Task goal:
Please list the three places from which, according to the forum post about removing HierarchicalSubject, the command is designed to remove an item.

Text shown:
┏━━
Removing HierarchicalSubject based upon the final keyword

Started by StarGeek, March 30, 2016, 06:05:52 PM

Previous topic - Next topic

StarGeek

A few weeks back I trapped myself into a more complex command than what was needed.  This is about the original command that trapped me and I'm interested to see if anyone can figure out a simpler way.

The command is designed to remove an item from Keywords, Subject, and HierarchicalSubject.  I use it with a text replacement program and the %c is replaced with whatever text is in the clipboard.

exiftool -P -overwrite_original -keywords-="%c" -subject-="%c" -sep "##" "-HierarchicalSubject<${HierarchicalSubject;my $needle=quotemeta('%c');$_= join('##',grep(!/(^|\|)${needle}$/, split/##/))}"

I tried for a long time to remove a HierarchicalSubject item with regex but I couldn't come up with a useful expression.  It would always remove more than I wanted or leave trailing or leading separators.

Currently, there are two problems.  First is if there are double or single quotes in the keyword which break the command under Windows.  Those keywords would require more explicit commands.  It's not too big of a problem for me as I rarely use double quotes in keywords and that just leaves single quotes.
┗━━
Data records:
┏━━
O 6.937 9.633 18.174
O 1.472 4.076 18.511
O 3.028 8.946 18.479
O 8.509 0.425 18.585
O 6.141 1.608 18.567
O 3.798 2.834 18.61
O 10.102 5.295 18.606
O 7.713 6.485 18.576
O 5.367 7.729 18.6
O 1.468 1.127 18.957
O 7.697 3.583 18.987
O 3.032 6.018 18.978
O 9.332 8.414 18.999
Hf 10.418 0.988 19.627
Hf 5.645 3.352 19.574
Hf 12.002 5.881 19.625
Hf 7.291 8.305 19.646
Hf 6.983 0.238 20.084
Hf 2.266 2.658 20.07
Hf 8.612 5.115 20.058
Hf 3.834 7.556 20.058
O 11.233 2.516 20.741
O 12.779 7.428 20.734
O 8.101 9.839 20.756
O 6.529 4.82 20.928
O 8.876 0.803 21.106
O 4.186 3.249 21.101
O 10.449 5.71 21.106
O 5.757 8.148 21.11
O 1.817 4.467 21.171
O 8.054 6.845 21.226
O 3.403 9.345 21.183
O 6.522 2.046 21.257
O 8.883 3.715 21.511
O 4.197 6.193 21.521
O 2.63 1.319 21.571
H 6.69 4.17 21.631
O 10.414 8.648 21.609
Hf 10.88 3.886 22.214
Hf 12.47 8.769 22.244
Hf 4.64 1.456 22.274
Hf 6.153 6.466 22.326
Hf 3.344 4.66 22.632
Hf 8.085 2.168 22.721
Hf 9.638 7.13 22.703
Hf 4.926 9.553 22.675
O 10.092 2.358 23.344
O 5.351 4.847 23.338
O 11.659 7.236 23.346
O 7.003 9.64 23.372
O 3.803 2.885 23.716
O 1.433 4.076 23.701
O 10.051 5.299 23.7
O 5.347 7.741 23.736
O 3.025 8.933 23.686
O 8.501 0.409 23.797
O 6.173 1.62 23.846
O 7.73 6.627 23.758
O 7.669 3.679 23.972
O 2.988 6.024 24.092
O 1.506 1.137 24.16
O 9.421 8.394 24.347
Hf 10.43 0.985 24.831
Hf 5.681 3.459 24.803
Hf 11.958 5.853 24.798
Hf 7.364 8.388 24.921
Hf 8.506 5.16 25.177
Hf 3.843 7.489 25.236
Hf 2.306 2.702 25.291
Hf 7.053 0.224 25.487
O 6.545 4.981 25.849
O 11.282 2.442 25.969
O 12.847 7.202 26.122
O 8.182 9.843 26.071
O 8.925 0.73 26.24
O 4.202 3.146 26.206
O 10.342 5.696 26.172
O 5.737 8.132 26.186
O 8.907 3.549 26.313
O 3.401 9.237 26.273
O 1.744 4.435 26.365
O 8.069 6.906 26.591
O 6.553 2.04 26.71
O 4.235 6.04 26.655
O 2.611 1.353 26.773
O 10.58 8.543 27.094
Hf 10.692 3.816 27.335
Hf 6.192 6.308 27.434
Hf 4.563 1.556 27.484
Hf 12.646 9.018 27.576
Hf 2.609 5.633 27.832
Hf 5.002 9.447 27.756
Hf 9.777 6.838 27.947
Hf 7.773 3.166 28.006
O 6.324 4.564 28.387
O 8.948 4.956 28.365
O 11.489 5.469 28.37
O 6.913 9.637 28.441
O 9.714 2.489 28.49
O 0.11 0.175 28.592
O 2.252 7.404 28.605
O 5.053 7.554 28.553
Pt 4.717 2.391 30.11
Pt 3.411 4.786 30.197
Pt 1.98 2.471 30.301
Pt 6.09 4.754 30.444
Pt 7.756 7.347 30.355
┗━━
Output:
Keywords, Subject, and HierarchicalSubject